USS ESSEX, At Sea (Jan. 31, 2009) – --
The forward-deployed amphibious assault ship USS Essex (LHD 2) embarked the Air Combat Element (ACE) of the 31st Marine Expeditionary Unit (31st MEU) Jan. 27, in preparation for the MEU’s and ship’s annual Spring Patrol of the Asia Pacific region.
The ACE includes Marine Medium Helicopter Squadron 262 (Reinforced) and Marine Attack Squadron 211 and will provide air assault, personnel transport and aerial reconnaissance while working with sea, ground and air forces of partnership countries during upcoming exercises.

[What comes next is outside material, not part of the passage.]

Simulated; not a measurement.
{"formula": "Ti3B4", "space_group": "Immm", "property": "surface energy and work function", "of": {"face": "(0 1 1)", "terminations": ["Ti, with B at 0.58 Å beneath it as cut", "Ti, with Ti at 0.59 Å and B at 1.17 Å beneath it as cut"]}, "method": {"name": "r²SCAN on a slab", "program": "dft", "known_error": "In our r²SCAN tests, work functions were 0.2 eV too low on average and up to 0.7 (37 faces of 16 crystals), and five elements' mean surface energies within 21% of measurement; compounds' are untested."}, "notes": ["The surface stress is rough: in our test on one face of a metal, it went from 0.8 to 1.9 N/m with the mesh and the thickness.", "The cut breaks 56.1 Ti–B (2.32 to 2.43 Å) and 32.7 Ti–Ti (2.85 to 3.26 Å) bonds per nm², for the two new faces together.", "The slab's two sides differ, so its energy and stress are their means, and any pair of numbers is in the order of the terminations.", "The slab is bare and stoichiometric. A learned potential (PET-OMat) chose its cut and starting positions, from which r²SCAN relaxed it, with its middle held. A reconstruction may have been missed, and no other thickness was tried."], "structure": {"cell": {"a": 3.032, "b": 3.258, "c": 13.72}, "sites": [["Ti", "2a", 0, 0, 0], ["Ti", "4j", 0.5, 0, 0.1852], ["B", "4i", 0, 0, 0.4356], ["B", "4j", 0.5, 0, 0.3682]], "relaxed_in": "r²SCAN", "starting_structure": "a calculated one from the Materials Project", "slab": {"atoms": 28, "thickness_A": 12.7, "surface_cell": {"a": 3.03, "b": 7.21, "gamma": 77.9}}}, "values": {"mean_surface_energy_J_per_m2": 3.84, "work_function_eV": [2.99, 3.74], "mean_tensile_surface_stress_averaged_over_directions_N_per_m": 1.4, "outer_atoms_move_out_from_slab_middle_A": [{"Ti": -0.14}, {"Ti": -0.16}]}, "ground_state": {"method": "r²SCAN", "program": "dft", "energy_above_hull_meV_per_atom": 0, "magnetic_order": "none"}, "notes_on_the_results": {"notes": ["Another cut of this face gives 3.83 J/m²."]}, "run_times": {"this_property": ["The learned potential PET-OMat, first guess at the structure, which DFT may not use (7 atoms): 14 s on 4 vCPUs (Intel Xeon).", "The learned potential PET-OMat, screening and relaxations of candidate slabs, 3 runs (at most 112 atoms): from 37 s (1 face) to 2.6 min (14 faces) on 16 vCPUs (AMD EPYC), summing to 3.9 min.", "r²SCAN relaxation in a fixed cell, 5 runs (cell with vacuum): from 29 s (14 atoms, 144 k-points, 5 steps) to 7.6 min (56 atoms, 30 k-points, 6 steps) on 16 vCPUs, summing to 18 min.", "r²SCAN single point, 10 runs: from 15 s (14 atoms, 306 k-points, cell with vacuum) to 3.9 min (56 atoms, 72 k-points, cell with vacuum) on 16 vCPUs, summing to 10 min.", "Together these used 8.6 vCPU-hours.", "These runs were for 5 cuts of its faces together."]}}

“I’m always excited to work with the 31st MEU,” said Lt. Cmdr. Ben Sigurdson, Essex’s aircraft handling officer. “We’re one team, one fight. We’re all working toward a common goal and that is to complete the mission, and as long as everyone keeps the same mindset we’ll succeed.”
The ACE boasts an extensive arsenal of CH-53E Sea Stallion, CH-46E Sea Knight, AH-1Z Super Cobra and UH-1N Huey helicopters, as well as AV-8B Harrier jet aircraft.

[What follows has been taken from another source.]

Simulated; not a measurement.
{"formula": "AgSO4", "space_group": "C2/c", "property": "Bader charges", "method": {"name": "r²SCAN, with Bader's analysis of the density", "program": "our DFT code", "known_error": "In our tests on over 100 crystals, our DFT code's and VASP's mean charges of an element differed by 0.01 e in the median, and by about 0.3 e at most, in perchlorates, where our DFT code's match a calculation with all the electrons."}, "notes": ["A Bader charge is not an oxidation state: in a salt it's usually smaller, and in an alloy it also counts how the atoms share the space.", "Our own script averages the atoms' charges, and gives any maximum of the density on a bond between two like atoms of a non-metal or metalloid to those atoms.", "The remaining notes are on the crystal's structure and ground state.", "r²SCAN can choose the wrong magnetic order, or give one to a crystal that really has none."], "caution": "The crystal's structure or ground state is in some doubt; see the notes after the results.", "values": {"mean_charges_e": {"Ag": 1.15, "S": 4.05, "O": -1.3}, "mean_basin_volumes_Å3": {"Ag": 17.1, "S": 3.5, "O": 14.5}}, "structure": {"cell": {"a": 13.017, "b": 13.772, "c": 9.507, "beta": 132.32}, "sites": [["Ag", "4a", 0, 0, 0], ["Ag", "4b", 0, 0.5, 0], ["Ag", "4c", 0.25, 0.25, 0], ["Ag", "4d", 0.25, 0.25, 0.5], ["S", "8f", 0.0285, 0.2356, 0.0556], ["S", "8f", 0.2294, 0.4764, 0.96], ["O", "8f", 0.0589, 0.2621, 0.9362], ["O", "8f", 0.0839, 0.1378, 0.1418], ["O", "8f", 0.0946, 0.3052, 0.2153], ["O", "8f", 0.1243, 0.2415, 0.5734], ["O", "8f", 0.133, 0.4282, 0.7718], ["O", "8f", 0.155, 0.4589, 0.4906], ["O", "8f", 0.1696, 0.0402, 0.5195], ["O", "8f", 0.1962, 0.1019, 0.894]], "relaxed_in": "r²SCAN", "starting_structure": "a calculated one from the Materials Cloud three-dimensional crystals database, as copied in the data set Massive Atomic Diversity"}, "ground_state": {"method": "r²SCAN", "program": "our DFT code", "energy_above_hull_meV_per_atom": 0, "magnetic_order": "ferrimagnetic"}, "notes_on_the_results": {"notes": ["The remaining notes are on the crystal's structure and ground state.", "Its opposed Ag moments are equal, as in an antiferromagnet, and it counts as ferrimagnetic only because no symmetry relates their sites.", "Without a U, the gap in r²SCAN of a compound with moments on an open d shell can be several times too narrow."]}, "run_times": {"this_property": ["Our DFT code, r²SCAN single point with Bader charges (48 atoms, 4×4×4 k-mesh, spin-polarised): 1.7 min on 16 vCPUs (AMD EPYC)."]}}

“Our aircraft definitely have a major impact when it comes to the mission,” said 1st Lt. John Park, VMA-211 assistant aviation officer. “Our Harriers give us an extensive reach in terms of reconnaissance.”
While Harriers and attack helicopters may be the most obvious symbols of the ACE’s air power, they would all be grounded if it weren’t for the sailors and Marines of Essex Air, Combat Cargo and Aviation Intermediate Maintenance departments.

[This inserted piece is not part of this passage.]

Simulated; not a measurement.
{"formula": "CaPd3P2", "space_group": "C2/m", "property": "electric field gradients and quadrupole couplings", "method": {"name": "r²SCAN", "program": "dft", "known_error": "In our tests on 74 crystals, 83 quadrupole couplings of various elements lay typically 10% from the measured ones, and within 25% four times in five, though small ones can be far off."}, "notes": ["The gradients are for atoms at rest. Vzz is the tensor's principal value of largest size. A coupling is the size of eQVzz/h, for the isotope's tabulated quadrupole moment Q (Stone, IAEA, INDC(NDS)-0833, 2021). A site's number counts its element's sites in the structure's order."], "caution": "Some of these results are doubtful; see the notes after them.", "values": {"sites": {"Ca1": {"Vzz_1e21_V_per_m2": -2.46, "asymmetry": 0.25, "Vzz_axis": "at 15° to its shortest bond (to Pd)", "isotope": "43Ca", "quadrupole_coupling_size_MHz": 2.43, "highest_NQR_line_MHz": 0.518}, "Ca2": {"Vzz_1e21_V_per_m2": 1.26, "asymmetry": 0.27, "Vzz_axis": "at 83° to its shortest bond (to P)", "isotope": "43Ca", "quadrupole_coupling_size_MHz": 1.25, "highest_NQR_line_MHz": 0.265}, "Pd1": {"Vzz_1e21_V_per_m2": null}, "Pd2": {"Vzz_1e21_V_per_m2": null}, "Pd3": {"Vzz_1e21_V_per_m2": null}, "Pd4": {"Vzz_1e21_V_per_m2": null}, "Pd5": {"Vzz_1e21_V_per_m2": null}, "P1": {"Vzz_1e21_V_per_m2": 1.52, "asymmetry": 0.76}, "P2": {"Vzz_1e21_V_per_m2": -1.19, "asymmetry": 0.15}, "P3": {"Vzz_1e21_V_per_m2": 3.09, "asymmetry": 0.55}}}, "structure": {"cell": {"a": 16.418, "b": 3.9, "c": 9.841, "beta": 108.85}, "sites": [["Ca", "2a", 0, 0, 0], ["Ca", "4i", 0.1489, 0, 0.6926], ["Pd", "2d", 0, 0.5, 0.5], ["Pd", "4i", 0.048, 0, 0.3223], ["Pd", "4i", 0.2297, 0, 0.3912], ["Pd", "4i", 0.3198, 0, 0.0414], ["Pd", "4i", 0.3669, 0, 0.7972], ["P", "4i", 0.2036, 0, 0.1354], ["P", "4i", 0.3671, 0, 0.552], ["P", "4i", 0.4601, 0, 0.2239]], "relaxed_in": "r²SCAN", "starting_structure": "a calculated one from the Alexandria database"}, "ground_state": {"method": "r²SCAN", "program": "dft", "energy_above_hull_meV_per_atom": 12, "magnetic_order": "none"}, "notes_on_the_results": {"notes": ["In 10²¹ V/m², Vzz comes out as +3.78 (asymmetry 0.23) at Pd1, +2.87 (asymmetry 0.39) at Pd2, +1.8 (asymmetry 0.21) at Pd3, −4.42 (asymmetry 0.10) at Pd4 and +1.32 (asymmetry 0.57) at Pd5. That isn't given as a value, since it's what is left of large parts that cancel, on which our codes have disagreed.", "At P1, P2 and P3, a coarser mesh of k-points may change the gradient by up to a quarter, or by 0.04 × 10²¹ V/m² where it is small."]}, "run_times": {"this_property": ["r²SCAN single point with electric field gradients, 2 runs (18 atoms): 23 s (375 k-points) and 38 s (756 k-points) on 16 vCPUs (AMD EPYC)."]}}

“It’s one of the hardest jobs out there,” said Park. “It’s an ever-changing environment and if you look away for one second somebody can get hurt. The sailors and Marines on the flight deck are crucial to the success and safety of our missions.”
According to Aviation Boatswain’s Mate (Handling) Third Class Mario Teasley, who works day in and day out on Essex’ flight deck, cooperation is essential to the successful launch and recovery of every aircraft.
“It’s extremely important,” said Teasley. “We have to work together to achieve the goals of our mission. It makes it so much harder if you don’t get along because then you don’t communicate. We have to remember that we all have just one goal and that’s to support the Marines.”
Gunnery Sgt. Jorge Jerez, Essex flight deck combat cargo assistant, knows exactly how crucial teamwork is on the flight deck.
“Combat Cargo acts as a liaison between Marines and sailors. You need the man in the middle,” he said. “When someone from either side needs to talk to someone about the other, they come to us. Sometimes it can be challenging because we both do things a little different, but it’s all a matter of getting familiar with one another.”
Despite the inherent challenges of daily joint-service operations, Jerez said Marines and sailors always develop more cohesion throughout the course of a deployment.
“As time passes, we’ll develop better teamwork,” said Jerez. “The quality of work will get better because we’ll learn what they like and don’t like, and vice versa. I’m confident this deployment will serve as an opportunity for us to get even better as a team.”
The 31st MEU is the only permanently forward-deployed MEU, maintaining a presence in the Pacific Ocean at all times as part of III Marine Expeditionary Force, and is based out of Marine Corps Base Camp Hansen, Okinawa, Japan.
Essex is commanded by Capt. Brent Canady and is the lead ship of the only forward-deployed U.S. Expeditionary Strike Group and serves as the flagship for CTF 76, the Navy’s forward-deployed amphibious force commander. Task Force 76 is headquartered at White Beach Naval Facility, Okinawa, Japan, with a detachment in Sasebo, Japan.